• EXPLORE THE MATERIAL
1) Do these statements agree with the text on ableism? Answer yes or no for each and quote the deciding words exactly: (a) Something that is partially accessible counts as accessible. (b) Children's curiosity should not be stifled. (c) Parents should scold their child or hurry the child away when they feel embarrassed.
2) Which people are mentioned by name in the text on ableism? List every personal name.

How can we stop ableism? Be mindful of your physical environment, and the language you use. Understand that partially accessible is not accessible. Do the research and educate yourself; learn from and respect disabled people – they’re masters at being creative. Keep your mind open to the possibilities that “difference” can create.

Taryn with husband, Mikie and daughter, Mia

As a mother to a young daughter, what is the best lesson you would encourage other parents to teach their children about people with disabilities?

Children are naturally curious and their curiosity should not be stifled. It is natural for children to ask questions about people who are different, however, it is not up to the disabled person on the street to have to field those questions and educate. It is up to you, as a parent, to do the research and have these conversations within your home.

Teach your children that everyone is different – we all have unique abilities and we all use different tools to help us get around and move independently. Differences are beautiful. They make us the unique person we are and no matter what the difference or disability, it should always be celebrated. Pointing and staring are rude and make the disabled person feel uncomfortable and awkward.

Be present with your children when out in public. Talk to your children about pointing and staring and consider how it makes the disabled person feel. Also, avoid scolding or shuffling your child away out of embarrassment. This reaction further perpetuates the idea the disability and difference are something to be feared or be ashamed of. If you see your child point, stare, or blurt an inappropriate comment, look the disabled person in the eye, say “I’m sorry”, and remind your child that everyone is different. Make a mental note to discuss this topic together at home.

• GIVEN ENTRIES
Relaxed point defects in ZnCdSeS (Pmn21)

Each is one defect in a periodic cell, named by the atoms that it adds and removes. Nearby atoms may have rearranged, and its site needn't be the most stable one. Unless it was free, the lattice is the bulk crystal's, which may come from another functional.

One S vacancy (Cd12S11Se12Zn12, charge +2), relaxed in r2SCAN:
47
Lattice="0 7.0672 -6.6666 0 7.0672 6.6666 12.2185 0 0" pbc="T T T"
Se 4.078 7.518 -4.27
Se 8.141 7.519 -4.27
Se 0.001 7.47 -4.25
Zn 2.071 6.448 -3.385
Zn 6.11 6.419 -3.398
Zn 10.15 6.447 -3.387
Cd 4.102 9.967 -3.319
Cd 8.117 9.967 -3.318
Se 2.073 6.626 -0.928
Se 6.112 6.617 -0.938
Se 10.148 6.627 -0.93
S 4.044 9.873 -0.773
S 8.175 9.874 -0.771
S 4.122 2.848 -0.74
S 8.095 2.847 -0.739
S -0.001 2.868 -0.692
Zn 4.111 0.652 -0.06
Zn 8.106 0.653 -0.058
Zn 0 0.627 -0.04
Cd 2.118 4.133 0.008
Cd 10.099 4.134 0.007
Zn 4.122 7.688 0.015
Zn 8.102 7.689 0.016
Cd 6.109 11.149 0.005
Cd 6.108 4.188 0.081
Zn 0.002 7.105 0.112
Cd 2.494 11.498 0.229
Cd 9.727 11.498 0.229
Se 4.089 7.537 2.438
Se 8.131 7.538 2.439
Se 0.001 7.536 2.451
S 6.11 11.291 2.544
S 2.084 4.241 2.579
S 6.11 4.226 2.609
S 10.136 4.242 2.578
S 2.044 11.28 2.646
S 10.177 11.278 2.646
Cd 0.001 2.948 2.742
Zn 2.066 6.448 3.267
Zn 6.11 6.424 3.309
Zn 10.154 6.449 3.268
Cd 0.002 10.006 3.417
Cd 4.125 9.984 3.406
Cd 8.094 9.985 3.407
Se 2.033 6.657 5.718
Se 10.183 6.657 5.72
Se 6.108 6.564 5.759

One S vacancy (Cd12S11Se12Zn12, charge -2), relaxed in r2SCAN:
47
Lattice="0 7.0672 -6.6666 0 7.0672 6.6666 12.2185 0 0" pbc="T T T"
Se 8.162 7.556 -4.267
Se 4.086 7.561 -4.246
Se 0.041 7.728 -4.2
Zn 10.287 6.449 -3.452
Zn 2.014 6.468 -3.392
Zn 6.123 6.454 -3.4
Cd 8.128 10.029 -3.274
Cd 3.995 10.029 -3.245
Cd 11.958 10.167 -2.829
Se 10.39 6.805 -0.965
Se 2.12 6.523 -0.913
Se 6.181 6.577 -0.919
S 8.176 2.879 -0.846
S 4.027 2.784 -0.709
S 12.183 2.851 -0.73
S 4.055 9.915 -0.713
S 8.188 9.955 -0.73
Cd 10.675 10.932 -0.509
Zn 3.973 0.525 -0.066
Zn 8.164 0.659 -0.081
Cd 10.176 4.315 -0.072
Zn 4.123 7.689 -0.075
Zn 8.25 7.716 -0.122
Zn 0.024 0.609 -0.04
Cd 6.108 4.079 0.019
Cd 6.11 11.199 0.039
Cd 1.991 4.102 0.146
Zn 0.413 8.058 0.147
Cd 1.544 10.396 0.131
S 10.277 11.337 2.336
S 10.043 4.307 2.431
Se 4.015 7.533 2.431
Se 8.114 7.583 2.374
Se 12.182 7.51 2.549
S 6.049 4.23 2.574
S 2.022 11.333 2.589
S 6.097 11.294 2.6
S 1.898 4.18 2.687
Cd 8.264 10.091 3.244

• ANSWER LIST
1)
(a) No: "partially accessible is not accessible"
(b) Yes: "their curiosity should not be stifled"
(c) No: "avoid scolding or shuffling your child away out of embarrassment"

2) Taryn, Mikie, Mia